青き数学 = blue mathematics. This is in no dictionary, because this collocation is the poet's neologism.
. . .
It is true that "blue" has many added meanings in English. But then, "blue" (as "aoi") has many different meanings in Japanese, as well. In English, blue is a color of nature (ocean, sky) but also the "blue" of the blues, of sadness, tragedy, depression. In other words it (like "aoi") offers contrary, contrastive or contradictory meanings. so the use of "blue" for "blue" in Japanese is actually the only interpretive move, in the translation. The signifiers differ yet in both languages they are semantically complex and paradoxical or agonistic (polarized); a different poem is created, yet with a similar sense of agon, tension .
And that, above, too.
Yes, blue has many hues and many associations, but why has the poet chosen 'a blue mathematics'? When two words are put together like this, each changes the other. In relation to mathematics, my experience of 'blue' (in my imagination) becomes colder (is this just me, just a personal peculiarity?) It also becomes more the blue of distance (the further away things are ...like hills ...the more blue they appear to be to the human eye) What I'm trying to say is that 'mathematics' must have an effect on how we experience 'blue', on what sort of blue we bring to mind, it's not just the other way around ('blue' as adjective qualifies 'mathematics' as noun)
出たり (detari) = to come out of / exit
Who is coming out of, exiting, leaving? (genuine question! ) Could it be the author/ poet himself, the one reflecting on the subject of the 'war dead'? Or is it the 'war dead' who leave, exit, the last of their existence being as numbers accounted for in records?

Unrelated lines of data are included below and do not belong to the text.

Simulation summary

- Mn2Cu3 (space group C2/m, #12), (100) facet, 7.3 Å thin film: DFT-PBEsol net spin moment 1.48 μB/atom
- GaAlNAs (space group R3m, #160): PET-OMat-S (machine-learned potential) volume 16.5 Å³/atom
- CdZnSSe (space group P3m1, #156), neutral selenium-on-sulfur antisite (Se_S) (next to 4 Zn), simulation box of 32 atoms: DFT-PBE average displacement of first-nearest-neighbor atoms away from the defect site 0.078 Å, maximum atomic displacement in the host lattice 0.092 Å
- CaAg (space group Cmcm), (100) surface, 8.2 Å film: DFT-PBE D(E) averaged from about 0.2 eV below to about 0.2 eV above EF 0.630 states/eV per atom
- Sn4GeS3Te2 (space group R3m), (010) surface, 6.2 Å film: DFT-PBEsol IP 4.60 eV
- SiO2 (space group I41/amd): DFT-PBEsol calculated electronic band gap 5.87 eV [experimental value: SiO2 (phase not stated): band gap = 9.0 eV (indirect)]
- YTaBr8 (space group P2, #3): HSE06@PBE calculated electronic band gap 2.74 eV
- Li2NbBiO6 (space group R-3, #148): DFT-PBE hole effective mass mh* harmonically averaged over directions 2.230 m0, Hill-averaged shear modulus GH 74.20 GPa, VRH-averaged elastic modulus E 184.2 GPa, elastic constant C11 217.2 GPa, elastic constant C12 53.08 GPa
- Cr3TaCN3 (space group P3m1, #156), boron dopant on a carbon site (B_C), substitution level 1/4: DFT-PBEsol a-axis length 2.763 Å, cell length c 10.62 Å, average nearest-neighbor distance at the 6-coordinate dopant site 2.172 Å, volume change per atom 0.572 %
- Ag2CuAl2 (space group Immm, #71): AM05 volume 15.2 Å³/atom
- VSeO4 (space group P21/c): DFT-PBEsol maximum local spin moment 0.646 μB
- orthorhombic BaCl2 (space group Pnma), (010) surface, 7.0 Å film: DFT-r2SCAN avg. NN distance rNN 3.020 Å, slab thickness d between the centres of the outermost atoms 6.262 Å, shortest interatomic distance 2.973 Å
- TiTaAl6 (space group Cmmm), neutral Ti vacancy, 32-atom cell, from the pure elements: DFT-r2SCAN ΔEf 2.45 eV
- rutile titanium(IV) oxide, (001) facet, 4.4 Å thin film: DFT-PBEsol avg. NN distance rNN 1.861 Å, slab thickness d between the centres of the outermost atoms 2.852 Å, shortest interatomic distance 1.843 Å
- PbBi (space group P4/mmm), (110) surface, 10.0 Å film: r²SCAN+SOC surface formation energy 0.30 J m⁻²
- Pb4S2SeTe (space group C2/m, #12), (100) facet, 21.1 Å thin film: PW91 IP 5.05 eV
- Heusler NbRu2Al, neutral missing niobium atom (v_Nb), 32-atom supercell, referenced to the pure elements: PET-OMAD-S (machine-learned potential) ΔEf 3.93 eV
- HfSnGeSiO8 (space group P-1, #2): DFT-PBE calculated density 6.783 g/cm3, avg. NN distance rNN 1.880 Å, a-axis length 4.623 Å, cell length b 5.507 Å, cell length c 5.511 Å, mean nearest-neighbour (NN) distance of tin for a coordination number of 6 2.077 Å
- chalcopyrite-type zinc germanium diphosphide: PET-OMat-S (machine-learned potential) volume 20.5 Å³/atom [experimental value: volume = 20.05 Å³/atom (diffraction)]
- alpha-Al2O3 (space group R-3c), (10-11) surface, 9.9 Å film: DFT-PBE E_vac − E_CBM 3.45 eV [experimental value: Al2O3 (phase not stated): electron affinity = 1.92 eV]
- Hf2Ni8As3P (space group Amm2, #38): PET-OMat-S (machine-learned potential) volume 13.0 Å³/atom
- InGa2AlO6 (space group Cm, #8): DFT-PBE E_f -2.03 eV/atom
- GeS2 (space group P42/nmc), neutral O interstitial, 24-atom cell: PBE+D3(BJ) maximum atomic displacement in the host lattice 0.607 Å
- KNbO3 (space group Pm), Hf substituting for Nb, under +2.25% of biaxial strain in the (001) plane, 1 in 6: DFT (LDA) a-axis length 3.929 Å, cell length b 4.036 Å, cell length c 4.036 Å, average nearest-neighbor distance at the 6-coordinate dopant site 2.074 Å, volume change per atom 1.042 %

* Sb3AsI12Br8Cl24 [P1]: rev-vdW-DF2 formation energy from the elements -0.43 eV atom⁻¹
* LaBi2CuO4Br2 [Cccm, No. 66]: HSE06 computed smallest direct gap 1.90 eV, computed E_gap with SO coupling 1.58 eV, D_calc 7.15 g/cm^3, energy relative to the most stable decomposition products 6 meV atom⁻¹
* mercuric selenide (HgSe) [P-3m1, No. 164]: r2SCAN+rVV10 formation energy from the elements -0.13 eV atom⁻¹ [experimental value: HgSe (F-43m): formation enthalpy = -10.4 kcal/mol (298 K)]
* ZnSCl2 [C2, No. 5], gap: HSE06, wavelength: 589, thickness: 500: r2SCAN with independent particles and HSE06's gap polarization anisotropy of the absorption onset 0.06 eV, absorption coefficient at 589 nm 0.00 per μm, maximum theoretical power conversion efficiency (PCE) of a solar absorber layer 500 nm thick 0.0 %, independent-particle electronic dielectric constant 3.00, Abbe number Vd 26.2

DFT results

r²SCAN run on underdense amorphous InGaZnO4 of density 5.24 g/cm³, O atom (bonded to 1 In and 2 Ga; 2.66 Å from the defect) at interstitial H (charge -1; as H on metal; nearest metals Ga at 1.6 Å, In at 2.0 Å, Ga at 2.9 Å, Ga at 3.1 Å and Ga at 3.1 Å) (remark: not checked against measurements; a learned potential made the glass; usually not the lowest form at this charge; without the cell's charged background, about 0.2 eV higher per unit of positive charge; with the core hole its sign may differ) finished: initial-state O 1s binding-energy shift (relative to its element's mean in the defect-free film) = 0.08 eV, initial-state O 1s binding-energy shift (relative to the same atom without the defect) = -0.15 eV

DFT results

Crystal; Symmetry; Theory; Remark; Magnetic moment per atom [μB per atom]
ilmenite-type NaBiO3; -; r2SCAN+rVV10; -; 0.00
NaCo2In9 intermetallic; #191; r2SCAN+rVV10; the magnetic order is undecided; 0.00
CrFe11Si4; R-3m; r2SCAN meta-GGA; -; 0.00
Rb2Pt(BrO3)6; R-3; r2SCAN meta-GGA; -; 0.00
Rb2PdF5 (rubidium palladium fluoride); #123; r2SCAN+rVV10; -; 0.00
ScRh16Pt7; Cm; r2SCAN meta-GGA; -; 0.00
V3Te2 (vanadium telluride); #139; r2SCAN+rVV10; -; 0.17
Zn16Nb7AsN24; #6; r2SCANh; -; 0.00
MnPd5 intermetallic; #189; r2SCAN meta-GGA; the magnetic order is undecided; 0.93
Bi3RuO7; C2221; r2SCAN meta-GGA; -; 0.00
Pd3CuZn4; P4/mmm; r2SCAN meta-GGA; -; 0.00
Sc16Cu32Ga15P (scandium copper gallium phosphide); #229; r2SCAN meta-GGA; -; 0.00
Calculations on hexagonal KZnBi intermetallic (P6₃/mmc) with DFT (PBE) yield a heat of formation of -0.30 eV per atom.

Calculations on molybdenum sulfide selenide (P-3m1) (+0.8% isotropic strain within the (0001) plane) with DFT-LDA yield a hole mass (harmonic mean over directions) of 0.806 m_e. With GLLB-SC, we obtain for Ga6P5As (P-4m2) a hole mass (harmonic mean over directions) of 0.227 m_e. Calculations on ordered Sn0.75Ge0.25O (Cm) with GLLB-SC (remark: doubtful: the cell's symmetry or starting geometry may have kept it from a lower structure) yield a hole mass (harmonic mean over directions) of 1.086 m_e. With r2SCAN+rVV10, we obtain for a 2D sheet of ordered Mo0.25W0.75S0.5Se1.5 (biaxially strained in plane by +2%) a hole mass (harmonic mean over directions) of 2.386 m_e, an energy relative to the unstrained cell of 11.95 meV/atom and a mean in-plane stress, positive in tension of 3.041 N/m. With DFT (PBE), we obtain for NaLuTi2O6 (Amm2) (pressure: 2.5 GPa) a hole mass (harmonic mean over directions) of 1.543 m_e. With r2SCAN meta-GGA, we obtain for anatase-type ZrO2 (I41/amd) (-3% biaxial strain in the (110) plane) (remark: doubtful) a hole mass (harmonic mean over directions) of 1.760 m_e. Calculations on monoclinic HfO2 (P21/c) with DFT (PBEsol) yield a hole mass (harmonic mean over directions) of 2.332 m_e. With DFT-LDA, we obtain for ZnSnO2 (Pmm2) (remark: doubtful) a hole mass (harmonic mean over directions) of 1.496 m_e.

DFT results

Q: What does r2SCAN+rVV10 give for LaPSe [Pnma]?
A: The field gradient Vzz (P) is -12.0 ×10²¹ V/m² and the field gradient's asymmetry (P) is 0.64.

Q: What does r²SCAN give for Cs2GaH3P4O14 [P2_1/c, #14]?
A: The field gradient Vzz (Cs) is -4.97 ×10²¹ V/m², the field gradient's asymmetry (Cs) is 0.32, the quadrupole coupling size (Cs) is 0.412 MHz, the highest NQR line (Cs) is 0.087 MHz, the field gradient Vzz (Ga) is 1.32 ×10²¹ V/m² and the field gradient's asymmetry (Ga) is 0.46.

Task: estimate the r²SCAN result for ZrPtSn [P6_3mc, #186].
Answer: field gradient Vzz (Zr) 1.00 ×10²¹ V/m², field gradient's asymmetry (Zr) 0.00, quadrupole coupling size (Zr) 4.27 MHz, highest NQR line (Zr) 1.28 MHz, field gradient Vzz (Sn) 9.95 ×10²¹ V/m² and field gradient's asymmetry (Sn) 0.00

Task: estimate the r²SCAN result for FrBePO4 [Pnma, #62].
Answer: field gradient Vzz (P) 0.61 ×10²¹ V/m² and field gradient's asymmetry (P) 0.52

Becoming a number as well as being dead seems to make those people ('the war dead' ... no names, nobody's son etc. ,nothing personal) into abstractions, but then...

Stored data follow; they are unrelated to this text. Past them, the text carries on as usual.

First-principles data

With r2SCAN+rVV10//rev-vdW-DF2, we obtain for the reaction CoCl2* + Si* → CoCl* + SiCl* on the Co(0001) surface (remark: this method puts whole depositions too far uphill) a ΔE_rxn (species adsorbed separately) of 0.01 eV.
With ωB97M-V/SMD//B3LYP-D4, we obtain for aqueous Si-C bond breaking with water as the reactant (Si(CH2SiH3)F2-CH2SiH3 cluster for SiC or SiCO) (neat H₂O, 3 added explicit H₂O, associative route other than the lowest-lying one located) (remark: this method missed its lab check) a maximum Gibbs energy rise from the reactants or any minimum to a later transition state at 25 °C of 172.9 kJ mol⁻¹.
First-principles data

Formula; Space group; Theory; Remark; Mixing energy relative to MnAu₆Ag₂ and MnAu₆Cd₂ in the C2/m structure [meV per atom]
MnAu6CdAg; Cm; r2SCAN; doubtful: it includes the strain energy of another functional's geometry; -9.301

Computed values

r²SCAN run on S2Sc4Si in Cmcm finished: hyperbolic bandwidth = 0.00 eV, metric chroma (C*) = 2, CIELAB lightness = 69, a* value = -2, CIELAB yellow-blue coordinate b* = -1, minimum plasma energy over polarizations = 1.97 eV
r²SCAN run on InLa2O2 in I4/mmm, (107) surface plane finished: surface energy per unit area = 0.8 J m-2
DFT results

formula & space group & case & functional & 50% quantile of the κL-weighted phonon frequency distribution [1/cm] & 90% quantile of the κL-weighted phonon frequency distribution [1/cm] \\
\hline
RbZn2(HPO4)(PO4) & P-1 & at 300 K & DFT-r2SCAN & 36 & 107 \\
aluminum antimonate (AlSbO4) & #109 & at 600 K & DFT-r2SCAN & 97 & 259 \\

crystal, symmetry, method, result
Cl2 Hg3 Sb2, P-1, HSE06+D3(BJ), volume per atom 31.4 Å³/atom
calcium platinum gallium germanide (CaPt2GaGe), I4mm, SG4, density of states N(E) averaged over approximately EF ± 0.2 eV 0.462 states/eV per atom
sodium nickel selenide (Na2Ni3Se4), Fmmm, WC, calculated energy band gap 0.00 eV
YNi3Al2 intermetallic, Cmmm, PET-OMat-S (machine-learned potential), wavenumber of the lowest-lying optical phonon at the Brillouin zone centre (negative if imaginary) 102.2 1/cm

Simulation summary

When the (110) surface of Ru4AlGe3 (P4/mmm) is calculated with r²SCAN, the surface energy is 1.7 J/m2.

When Ba16Co15MnO48 (P-1) is calculated with r2SCAN+U, the density is 6.06 g/cm³ and the energy above competing phases is -1 meV/atom.

We ran r2SCAN+D4 on Ac4Ir2Cl (R-3m, No. 166) and found that its bulk modulus is 37 GPa.

When CuNiV4O12 (C2) is calculated with r2SCAN, Reuss's bound at 300 K, the Reuss bulk modulus at 300 K by r2SCAN is 71.4 GPa.

When the (11-20) surface of PdPtBi2 (P-3m1, No. 164) is calculated with r²SCAN, the adsorption energy of H by r2SCAN is -0.25 eV.

We ran r2SCAN+U on Ni16HfSi15O48 (P1, No. 1) and found that its net moment is 0.0 μB/atom.

We ran r2SCAN0 on Pd8Pt7OsF48 (R-3, No. 148) (remark: the magnetic order is undecided) and found that its largest atomic moment is 1.52 μB, its magnetisation is 0.14 T and its lead of parallel spins over the best other order is -3 meV per magnetic atom.

When Ga16MoTe7Se32 (I4/m, No. 87) is calculated with HSEsol (remark: the magnetic order is undecided), the net moment is 0.1 μB/atom.

We ran HSE on Al2SnTe (P-4m2, No. 115) and found that its calculated least direct gap is 1.06 eV and its calculated band gap with spin-orbit coupling is 0.80 eV.

We ran HSE06+D3 on Cu2ZnSiTe2S2 (C2, No. 5) and found that its volume is 21 Å³/atom.

We ran r2SCAN+rVV10 on RbSb2Se4 (P-1, No. 2) (remark: no self-trapped carrier was found) and found that its hole self-trapping energy is 0.00 eV.

When the (111) surface of Ni27ZnSi26 (Pm-3m) (no spin) is calculated with r²SCAN, the surface energy is 0.8 J/m2.

We ran r2SCAN+rVV10 on SrAgTeF (P4/nmm, No. 129) and found that its bulk modulus is 55 GPa.

When Cu2GeSe2S (Cmc21, No. 36) is calculated with an optimally tuned hybrid (PBE-based), the tuned share of exact exchange at short range is 24.9 % and the spread of the Wannier function that it's tuned on is 3.82 Å².

When Mo2Si (I4/mcm, No. 140) is calculated with HSE, the calculated band gap is 0.0 eV.

When scheelite-type calcium wolframate is calculated with an estimate of Ce³⁺'s light (PBEsol ΔSCF and a learned potential's force constants, scaled to measurement), the estimated energy of Ce³⁺'s 5d-4f emission is 2.93 eV.

When the (10-11) surface of Y5Ga3 (P63/mcm, No. 193) is calculated with r²SCAN, the work function is 3.2 eV.

We ran HSE on Cs3In2I7 (I4/mmm, No. 139) and found that its calculated band gap is 0.0 eV.

We ran GGA-PBEsol on ZnHf4N3 (P63/mmc) and found that its volume is 13 Å³/atom.

We ran r2SCAN+rVV10 on the (100) surface of ordered Cd0.25Zn0.75Se (P-43m, No. 215) and found that its surface energy is 0.7 J/m2.

When Ca7Zr8Sb(BO3)16 (P-1) is calculated with PBE0 (remark: the magnetic order is undecided), the net moment is 0.0 μB/atom.

When the (110) surface of Ca2Ge7O16 (P-4b2, No. 117) is calculated with r²SCAN, the surface energy is 1.1 J/m2.

We ran r²SCAN on the dilute limit of Cu doping in A15 triniobium germanide and found that its heat of solution of Cu is 0.33 eV, its heat of solution of Cu at saturation is 0.36 eV, its change of volume by one atom of Cu is -1.3 Å³ and its excess of the heat at saturation over that from the element is 0.03 eV.

We ran r²SCAN on Ti12SnSb3 (Pmmm) and found that its largest atomic moment is 0.73 μB, its magnetisation is 0.44 T, its size of the spin polarisation at Fermi level is 24 % and its lead of parallel spins over the best other order is 29 meV per magnetic atom.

[HSEsol] Ti4SiC2S [P-6m2], (11-20) facet, 6.2 Å film: calculated energy gap = 0.00 eV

Or do they return to mind, come out of abstraction as 'the war dead', individually and in groups, into the memories of the living? Come out of, exit the cold, distant numbers of the death toll and haunt the living? Weigh on the poet's mind?
Blue with associations of cold and the colour of distant things, mathematics as measurement (and "measurement began our might" or the like from Yeats). The colour blue measured as having a shorter wavelength and higher frequency than all other visible colours apart from violet since the C19 (so, though 'leaving' the visible spectrum , not as far toward the end as violet ... & therefore more present than Dickinson's 'amethyst remembrance' that Sandra mentioned)
I'm a bit like Paul M. The childhood fairytale that's lasted in my mind is 'The Emperor's New Clothes', so I admit to a chuckle at Paul M.'s "no pants" comment.

The reality, though, is that I'm more open to this 'war dead' ku than I am to many relatively contemporary American 'war dead' haiku, which strike me as sentimental and manipulative of the reader and all much the same.
For me, this poem is cold and mysterious, with a haunting quality. I can't say I get it but I can't dismiss it. I know how I feel when I recall how many horses were killed in WW1. And how many Australian horses. The numbers are a cold weight.
Why is the mathematics blue, though? I can't fathom that any more than I can fathom the convention, in traditional Japanese verse, of having the autumn wind as white.
But I've not seen any objections to 'white wind' as a kigo.
Forgive the musings and stumblings and rambling ... it's all I can offer, it's where I am with this one.